▸ Your objective:
Among the entries, which lines carry the string "held"? Copy every one.

[Recorded data]

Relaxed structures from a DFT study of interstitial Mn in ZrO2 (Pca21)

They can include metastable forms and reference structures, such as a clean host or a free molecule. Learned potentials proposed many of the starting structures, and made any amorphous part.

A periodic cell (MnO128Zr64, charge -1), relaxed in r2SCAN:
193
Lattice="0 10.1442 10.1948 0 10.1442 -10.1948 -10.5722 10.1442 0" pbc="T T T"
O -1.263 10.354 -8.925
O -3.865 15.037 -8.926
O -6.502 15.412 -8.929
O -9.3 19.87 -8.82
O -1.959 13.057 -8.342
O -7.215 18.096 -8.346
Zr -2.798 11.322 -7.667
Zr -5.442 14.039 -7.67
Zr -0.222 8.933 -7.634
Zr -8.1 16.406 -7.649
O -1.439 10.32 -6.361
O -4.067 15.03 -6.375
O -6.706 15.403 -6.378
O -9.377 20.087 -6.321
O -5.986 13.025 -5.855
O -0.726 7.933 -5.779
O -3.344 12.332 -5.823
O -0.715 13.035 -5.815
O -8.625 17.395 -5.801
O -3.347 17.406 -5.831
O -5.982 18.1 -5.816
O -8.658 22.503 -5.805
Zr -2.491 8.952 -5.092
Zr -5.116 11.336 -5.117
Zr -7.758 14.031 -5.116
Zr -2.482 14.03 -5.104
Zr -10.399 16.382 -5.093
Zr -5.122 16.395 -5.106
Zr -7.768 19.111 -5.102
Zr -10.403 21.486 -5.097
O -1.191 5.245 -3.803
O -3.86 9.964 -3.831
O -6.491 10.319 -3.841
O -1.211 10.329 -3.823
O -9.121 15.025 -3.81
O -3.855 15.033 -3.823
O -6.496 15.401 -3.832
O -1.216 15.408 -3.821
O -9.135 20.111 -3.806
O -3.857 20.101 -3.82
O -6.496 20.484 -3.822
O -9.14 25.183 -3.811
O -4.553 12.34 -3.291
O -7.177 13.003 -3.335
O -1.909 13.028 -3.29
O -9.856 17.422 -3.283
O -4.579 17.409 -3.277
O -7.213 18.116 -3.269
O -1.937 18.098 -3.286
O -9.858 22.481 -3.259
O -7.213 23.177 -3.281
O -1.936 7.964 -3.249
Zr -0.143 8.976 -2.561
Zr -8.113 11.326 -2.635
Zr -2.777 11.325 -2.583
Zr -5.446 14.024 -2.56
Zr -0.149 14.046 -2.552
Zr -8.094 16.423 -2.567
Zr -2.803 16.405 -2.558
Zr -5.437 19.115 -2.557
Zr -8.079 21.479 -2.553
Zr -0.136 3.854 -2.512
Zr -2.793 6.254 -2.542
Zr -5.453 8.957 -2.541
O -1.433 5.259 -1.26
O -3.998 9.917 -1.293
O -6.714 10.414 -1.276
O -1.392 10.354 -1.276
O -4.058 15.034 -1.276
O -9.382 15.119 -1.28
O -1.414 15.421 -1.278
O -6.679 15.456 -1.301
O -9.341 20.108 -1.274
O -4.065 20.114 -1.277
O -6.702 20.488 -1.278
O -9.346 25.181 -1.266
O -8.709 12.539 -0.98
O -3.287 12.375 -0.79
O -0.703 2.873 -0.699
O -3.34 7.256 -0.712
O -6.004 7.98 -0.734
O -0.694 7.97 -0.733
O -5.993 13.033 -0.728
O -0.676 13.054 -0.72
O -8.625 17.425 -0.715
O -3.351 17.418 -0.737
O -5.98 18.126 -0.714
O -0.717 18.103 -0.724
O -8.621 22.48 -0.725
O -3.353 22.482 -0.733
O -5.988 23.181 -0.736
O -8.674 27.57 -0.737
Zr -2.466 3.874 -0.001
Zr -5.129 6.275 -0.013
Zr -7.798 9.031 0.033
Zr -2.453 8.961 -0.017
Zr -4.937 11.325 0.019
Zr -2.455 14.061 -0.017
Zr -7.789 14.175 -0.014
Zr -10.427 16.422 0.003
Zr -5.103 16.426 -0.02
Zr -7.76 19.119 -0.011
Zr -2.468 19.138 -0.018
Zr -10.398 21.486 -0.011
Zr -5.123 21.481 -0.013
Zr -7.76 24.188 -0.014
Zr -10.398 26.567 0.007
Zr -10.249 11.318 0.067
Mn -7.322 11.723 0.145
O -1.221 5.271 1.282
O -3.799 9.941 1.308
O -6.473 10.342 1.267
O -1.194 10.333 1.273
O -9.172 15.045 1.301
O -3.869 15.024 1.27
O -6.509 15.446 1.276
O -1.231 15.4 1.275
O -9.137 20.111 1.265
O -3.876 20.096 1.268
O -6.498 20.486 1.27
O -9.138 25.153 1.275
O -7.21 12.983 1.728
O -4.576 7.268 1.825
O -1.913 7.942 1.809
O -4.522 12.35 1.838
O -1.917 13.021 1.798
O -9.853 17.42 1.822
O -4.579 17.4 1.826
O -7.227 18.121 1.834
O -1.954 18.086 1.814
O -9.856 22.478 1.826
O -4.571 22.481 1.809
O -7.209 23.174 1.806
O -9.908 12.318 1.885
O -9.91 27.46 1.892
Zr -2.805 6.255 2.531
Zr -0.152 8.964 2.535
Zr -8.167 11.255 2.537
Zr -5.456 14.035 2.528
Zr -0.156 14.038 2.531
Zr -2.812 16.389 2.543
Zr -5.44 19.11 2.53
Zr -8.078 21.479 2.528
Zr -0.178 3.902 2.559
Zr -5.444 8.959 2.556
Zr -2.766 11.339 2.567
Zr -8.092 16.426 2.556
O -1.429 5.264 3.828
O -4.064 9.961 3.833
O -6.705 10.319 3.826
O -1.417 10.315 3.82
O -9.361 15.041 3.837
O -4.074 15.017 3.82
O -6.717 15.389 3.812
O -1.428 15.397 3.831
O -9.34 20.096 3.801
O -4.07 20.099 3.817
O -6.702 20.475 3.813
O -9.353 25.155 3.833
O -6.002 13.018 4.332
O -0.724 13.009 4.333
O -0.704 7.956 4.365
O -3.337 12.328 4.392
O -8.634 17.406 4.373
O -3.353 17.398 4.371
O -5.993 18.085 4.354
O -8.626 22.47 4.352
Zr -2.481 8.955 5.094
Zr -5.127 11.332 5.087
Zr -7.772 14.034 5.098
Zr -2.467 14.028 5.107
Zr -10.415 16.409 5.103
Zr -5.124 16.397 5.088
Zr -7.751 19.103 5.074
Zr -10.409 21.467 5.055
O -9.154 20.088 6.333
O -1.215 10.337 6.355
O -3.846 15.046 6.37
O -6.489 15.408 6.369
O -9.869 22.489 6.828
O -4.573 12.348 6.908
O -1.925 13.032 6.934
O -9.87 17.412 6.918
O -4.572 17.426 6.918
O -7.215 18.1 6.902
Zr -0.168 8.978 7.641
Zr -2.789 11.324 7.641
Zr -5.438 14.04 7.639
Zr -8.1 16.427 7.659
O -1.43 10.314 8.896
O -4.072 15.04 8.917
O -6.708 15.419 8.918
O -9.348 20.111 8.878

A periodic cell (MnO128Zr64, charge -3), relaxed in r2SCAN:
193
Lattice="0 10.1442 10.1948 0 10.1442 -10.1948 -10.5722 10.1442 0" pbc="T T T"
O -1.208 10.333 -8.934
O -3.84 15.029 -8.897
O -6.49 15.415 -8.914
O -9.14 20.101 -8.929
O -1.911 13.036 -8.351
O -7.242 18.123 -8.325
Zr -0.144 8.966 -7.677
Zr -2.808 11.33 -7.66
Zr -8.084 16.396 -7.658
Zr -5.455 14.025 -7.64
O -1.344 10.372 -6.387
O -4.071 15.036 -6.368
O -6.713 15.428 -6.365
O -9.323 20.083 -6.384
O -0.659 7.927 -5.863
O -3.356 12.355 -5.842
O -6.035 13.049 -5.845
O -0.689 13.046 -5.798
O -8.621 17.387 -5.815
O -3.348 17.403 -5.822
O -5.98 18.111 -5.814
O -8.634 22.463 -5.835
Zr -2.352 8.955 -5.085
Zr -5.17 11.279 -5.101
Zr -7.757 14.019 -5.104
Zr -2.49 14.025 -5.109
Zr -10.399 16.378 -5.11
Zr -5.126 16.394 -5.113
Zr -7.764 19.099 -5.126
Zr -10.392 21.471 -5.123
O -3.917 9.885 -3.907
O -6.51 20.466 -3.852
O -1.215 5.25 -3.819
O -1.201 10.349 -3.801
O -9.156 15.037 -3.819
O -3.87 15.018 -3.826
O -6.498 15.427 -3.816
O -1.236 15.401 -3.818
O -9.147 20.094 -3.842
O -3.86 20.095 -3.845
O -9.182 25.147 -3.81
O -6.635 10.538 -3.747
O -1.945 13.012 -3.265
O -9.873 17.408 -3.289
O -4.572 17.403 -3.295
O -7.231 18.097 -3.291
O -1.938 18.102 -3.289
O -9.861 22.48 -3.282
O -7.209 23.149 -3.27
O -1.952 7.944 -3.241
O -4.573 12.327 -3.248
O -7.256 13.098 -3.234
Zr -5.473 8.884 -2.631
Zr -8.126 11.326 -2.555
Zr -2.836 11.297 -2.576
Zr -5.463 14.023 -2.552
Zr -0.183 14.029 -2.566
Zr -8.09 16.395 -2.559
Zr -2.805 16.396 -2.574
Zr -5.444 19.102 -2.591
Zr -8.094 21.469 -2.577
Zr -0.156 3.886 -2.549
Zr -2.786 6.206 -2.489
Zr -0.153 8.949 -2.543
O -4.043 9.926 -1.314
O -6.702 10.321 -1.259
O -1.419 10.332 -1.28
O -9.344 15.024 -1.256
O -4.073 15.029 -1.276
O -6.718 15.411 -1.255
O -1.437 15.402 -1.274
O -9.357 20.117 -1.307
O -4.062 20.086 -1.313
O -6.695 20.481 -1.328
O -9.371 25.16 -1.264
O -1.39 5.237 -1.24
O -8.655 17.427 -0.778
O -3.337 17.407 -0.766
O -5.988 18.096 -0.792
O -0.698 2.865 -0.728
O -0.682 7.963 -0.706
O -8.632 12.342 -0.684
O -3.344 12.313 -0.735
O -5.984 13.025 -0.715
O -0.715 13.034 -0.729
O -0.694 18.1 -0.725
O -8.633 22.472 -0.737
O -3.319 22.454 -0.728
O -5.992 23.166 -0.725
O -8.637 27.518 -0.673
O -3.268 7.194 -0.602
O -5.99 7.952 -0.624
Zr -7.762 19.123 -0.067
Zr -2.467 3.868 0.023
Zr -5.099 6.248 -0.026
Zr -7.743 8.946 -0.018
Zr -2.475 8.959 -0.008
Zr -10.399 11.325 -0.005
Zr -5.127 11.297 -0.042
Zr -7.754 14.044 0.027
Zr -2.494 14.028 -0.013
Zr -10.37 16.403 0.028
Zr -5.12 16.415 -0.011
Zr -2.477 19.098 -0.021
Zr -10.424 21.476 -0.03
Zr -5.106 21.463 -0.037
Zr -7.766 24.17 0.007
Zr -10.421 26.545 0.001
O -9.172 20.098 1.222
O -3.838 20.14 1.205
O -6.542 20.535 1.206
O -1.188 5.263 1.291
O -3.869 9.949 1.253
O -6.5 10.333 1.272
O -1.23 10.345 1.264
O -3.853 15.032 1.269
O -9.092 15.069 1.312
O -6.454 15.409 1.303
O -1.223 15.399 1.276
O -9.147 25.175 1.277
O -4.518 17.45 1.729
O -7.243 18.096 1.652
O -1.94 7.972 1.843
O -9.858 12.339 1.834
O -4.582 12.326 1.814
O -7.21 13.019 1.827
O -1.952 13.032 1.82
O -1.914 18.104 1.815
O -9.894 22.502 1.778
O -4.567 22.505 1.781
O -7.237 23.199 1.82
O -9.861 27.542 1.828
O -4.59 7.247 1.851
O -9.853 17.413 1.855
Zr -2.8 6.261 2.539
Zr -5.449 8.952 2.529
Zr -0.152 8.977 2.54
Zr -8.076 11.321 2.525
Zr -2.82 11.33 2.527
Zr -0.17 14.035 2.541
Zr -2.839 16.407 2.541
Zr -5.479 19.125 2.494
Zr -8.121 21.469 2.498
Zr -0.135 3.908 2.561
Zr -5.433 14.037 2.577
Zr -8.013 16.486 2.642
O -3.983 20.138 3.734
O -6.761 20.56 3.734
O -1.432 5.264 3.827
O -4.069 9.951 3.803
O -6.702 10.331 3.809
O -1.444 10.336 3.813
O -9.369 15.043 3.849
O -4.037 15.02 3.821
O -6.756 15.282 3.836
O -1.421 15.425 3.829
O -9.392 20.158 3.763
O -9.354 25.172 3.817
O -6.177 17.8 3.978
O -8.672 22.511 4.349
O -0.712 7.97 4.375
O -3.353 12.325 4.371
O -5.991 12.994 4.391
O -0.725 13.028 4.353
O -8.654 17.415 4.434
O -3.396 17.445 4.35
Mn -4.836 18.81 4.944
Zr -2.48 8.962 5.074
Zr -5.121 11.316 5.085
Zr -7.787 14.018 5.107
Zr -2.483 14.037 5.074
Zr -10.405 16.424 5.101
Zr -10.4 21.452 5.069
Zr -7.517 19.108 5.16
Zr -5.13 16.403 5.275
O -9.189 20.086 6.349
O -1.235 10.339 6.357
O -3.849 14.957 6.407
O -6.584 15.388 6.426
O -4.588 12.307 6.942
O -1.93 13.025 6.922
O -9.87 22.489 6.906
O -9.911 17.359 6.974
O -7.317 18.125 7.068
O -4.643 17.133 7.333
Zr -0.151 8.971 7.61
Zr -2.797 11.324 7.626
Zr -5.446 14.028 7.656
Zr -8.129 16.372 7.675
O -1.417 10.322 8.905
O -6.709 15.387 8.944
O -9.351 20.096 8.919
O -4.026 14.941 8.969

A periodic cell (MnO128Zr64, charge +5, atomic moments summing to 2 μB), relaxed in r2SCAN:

...

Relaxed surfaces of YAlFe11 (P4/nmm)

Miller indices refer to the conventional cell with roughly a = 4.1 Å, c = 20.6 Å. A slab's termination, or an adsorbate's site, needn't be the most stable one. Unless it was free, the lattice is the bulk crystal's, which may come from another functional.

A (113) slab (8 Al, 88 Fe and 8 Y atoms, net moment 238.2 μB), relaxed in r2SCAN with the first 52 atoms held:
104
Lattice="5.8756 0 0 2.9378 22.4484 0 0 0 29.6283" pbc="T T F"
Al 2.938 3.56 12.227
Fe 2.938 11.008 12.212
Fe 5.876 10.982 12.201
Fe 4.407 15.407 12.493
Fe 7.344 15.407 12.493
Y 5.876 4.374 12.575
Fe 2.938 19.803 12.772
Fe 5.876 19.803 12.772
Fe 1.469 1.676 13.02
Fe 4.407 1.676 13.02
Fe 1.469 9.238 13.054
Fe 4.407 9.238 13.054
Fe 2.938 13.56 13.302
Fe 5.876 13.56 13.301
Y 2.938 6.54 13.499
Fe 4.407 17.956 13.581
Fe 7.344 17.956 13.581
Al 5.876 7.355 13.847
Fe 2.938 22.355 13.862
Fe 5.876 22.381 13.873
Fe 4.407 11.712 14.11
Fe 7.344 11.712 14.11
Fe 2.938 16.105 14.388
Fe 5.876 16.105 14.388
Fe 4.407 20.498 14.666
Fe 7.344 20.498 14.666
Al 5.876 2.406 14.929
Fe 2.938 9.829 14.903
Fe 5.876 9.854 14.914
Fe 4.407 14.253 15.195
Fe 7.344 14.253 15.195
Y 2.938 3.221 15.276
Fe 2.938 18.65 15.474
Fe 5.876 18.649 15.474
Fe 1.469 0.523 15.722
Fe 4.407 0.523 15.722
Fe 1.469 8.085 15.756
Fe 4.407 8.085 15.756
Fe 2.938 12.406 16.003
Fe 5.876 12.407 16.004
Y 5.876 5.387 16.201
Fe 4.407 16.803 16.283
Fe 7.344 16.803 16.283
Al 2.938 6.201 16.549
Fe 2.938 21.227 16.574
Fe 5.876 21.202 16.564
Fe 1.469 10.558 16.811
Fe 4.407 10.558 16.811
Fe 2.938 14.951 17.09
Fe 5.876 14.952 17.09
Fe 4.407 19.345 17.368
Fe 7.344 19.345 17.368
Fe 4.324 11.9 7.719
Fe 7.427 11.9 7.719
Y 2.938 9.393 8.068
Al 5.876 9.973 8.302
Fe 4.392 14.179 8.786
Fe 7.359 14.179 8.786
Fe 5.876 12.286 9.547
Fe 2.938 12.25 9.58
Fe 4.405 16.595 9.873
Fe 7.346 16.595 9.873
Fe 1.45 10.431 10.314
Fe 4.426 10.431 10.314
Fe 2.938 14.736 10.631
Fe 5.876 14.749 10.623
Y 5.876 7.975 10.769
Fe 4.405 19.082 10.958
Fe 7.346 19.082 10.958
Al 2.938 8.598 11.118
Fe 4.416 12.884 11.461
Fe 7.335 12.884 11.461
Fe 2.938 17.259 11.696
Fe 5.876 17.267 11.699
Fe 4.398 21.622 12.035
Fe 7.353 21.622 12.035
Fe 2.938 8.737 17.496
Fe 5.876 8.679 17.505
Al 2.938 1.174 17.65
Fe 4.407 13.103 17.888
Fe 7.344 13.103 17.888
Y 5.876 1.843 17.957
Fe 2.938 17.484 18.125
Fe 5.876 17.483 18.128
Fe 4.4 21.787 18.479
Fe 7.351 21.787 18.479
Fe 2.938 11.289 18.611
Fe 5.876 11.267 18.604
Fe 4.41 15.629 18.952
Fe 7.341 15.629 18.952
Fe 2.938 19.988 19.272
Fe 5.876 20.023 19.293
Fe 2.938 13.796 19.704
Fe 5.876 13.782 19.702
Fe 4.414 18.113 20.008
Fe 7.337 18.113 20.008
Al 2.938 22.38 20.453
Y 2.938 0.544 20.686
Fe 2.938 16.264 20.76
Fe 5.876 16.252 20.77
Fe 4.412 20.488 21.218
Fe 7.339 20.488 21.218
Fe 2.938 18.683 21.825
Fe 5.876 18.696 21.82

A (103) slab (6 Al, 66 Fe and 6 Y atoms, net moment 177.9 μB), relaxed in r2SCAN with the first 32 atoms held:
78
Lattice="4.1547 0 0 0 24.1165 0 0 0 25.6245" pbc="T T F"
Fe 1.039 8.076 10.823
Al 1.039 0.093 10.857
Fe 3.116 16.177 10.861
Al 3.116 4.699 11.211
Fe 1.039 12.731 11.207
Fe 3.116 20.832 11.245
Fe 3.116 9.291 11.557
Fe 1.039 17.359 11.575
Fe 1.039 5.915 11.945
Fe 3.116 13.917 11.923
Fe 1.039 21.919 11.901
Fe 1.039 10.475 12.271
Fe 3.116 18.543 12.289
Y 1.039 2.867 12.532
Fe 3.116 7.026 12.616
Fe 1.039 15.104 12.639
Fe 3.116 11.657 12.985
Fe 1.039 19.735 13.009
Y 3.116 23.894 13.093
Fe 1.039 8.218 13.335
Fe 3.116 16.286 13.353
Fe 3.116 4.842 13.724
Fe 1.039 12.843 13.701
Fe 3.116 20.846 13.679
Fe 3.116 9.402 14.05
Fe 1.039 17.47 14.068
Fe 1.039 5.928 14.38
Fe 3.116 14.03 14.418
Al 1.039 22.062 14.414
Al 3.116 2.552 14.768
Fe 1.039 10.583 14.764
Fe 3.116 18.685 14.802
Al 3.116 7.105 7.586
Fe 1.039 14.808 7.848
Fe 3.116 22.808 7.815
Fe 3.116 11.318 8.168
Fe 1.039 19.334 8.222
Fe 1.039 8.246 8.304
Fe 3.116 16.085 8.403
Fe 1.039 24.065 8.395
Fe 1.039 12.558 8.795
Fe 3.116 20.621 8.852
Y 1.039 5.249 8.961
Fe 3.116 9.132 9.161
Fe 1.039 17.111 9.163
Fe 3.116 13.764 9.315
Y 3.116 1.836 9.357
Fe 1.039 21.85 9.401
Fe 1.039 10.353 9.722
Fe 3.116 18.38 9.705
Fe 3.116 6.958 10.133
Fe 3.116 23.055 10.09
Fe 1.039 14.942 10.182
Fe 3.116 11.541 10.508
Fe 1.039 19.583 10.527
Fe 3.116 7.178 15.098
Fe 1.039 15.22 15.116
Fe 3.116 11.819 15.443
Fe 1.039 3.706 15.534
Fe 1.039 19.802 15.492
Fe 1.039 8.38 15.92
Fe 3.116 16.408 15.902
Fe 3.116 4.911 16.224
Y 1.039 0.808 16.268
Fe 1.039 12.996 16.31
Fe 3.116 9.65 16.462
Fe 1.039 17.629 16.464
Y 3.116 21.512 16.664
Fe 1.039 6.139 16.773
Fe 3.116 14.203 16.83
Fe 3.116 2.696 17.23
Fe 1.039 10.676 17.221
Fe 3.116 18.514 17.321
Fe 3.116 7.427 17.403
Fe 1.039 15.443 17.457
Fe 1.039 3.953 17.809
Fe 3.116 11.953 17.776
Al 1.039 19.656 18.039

▸ Answer below:
A (113) slab (8 Al, 88 Fe and 8 Y atoms, net moment 238.2 μB), relaxed in r2SCAN with the first 52 atoms held:
A (103) slab (6 Al, 66 Fe and 6 Y atoms, net moment 177.9 μB), relaxed in r2SCAN with the first 32 atoms held:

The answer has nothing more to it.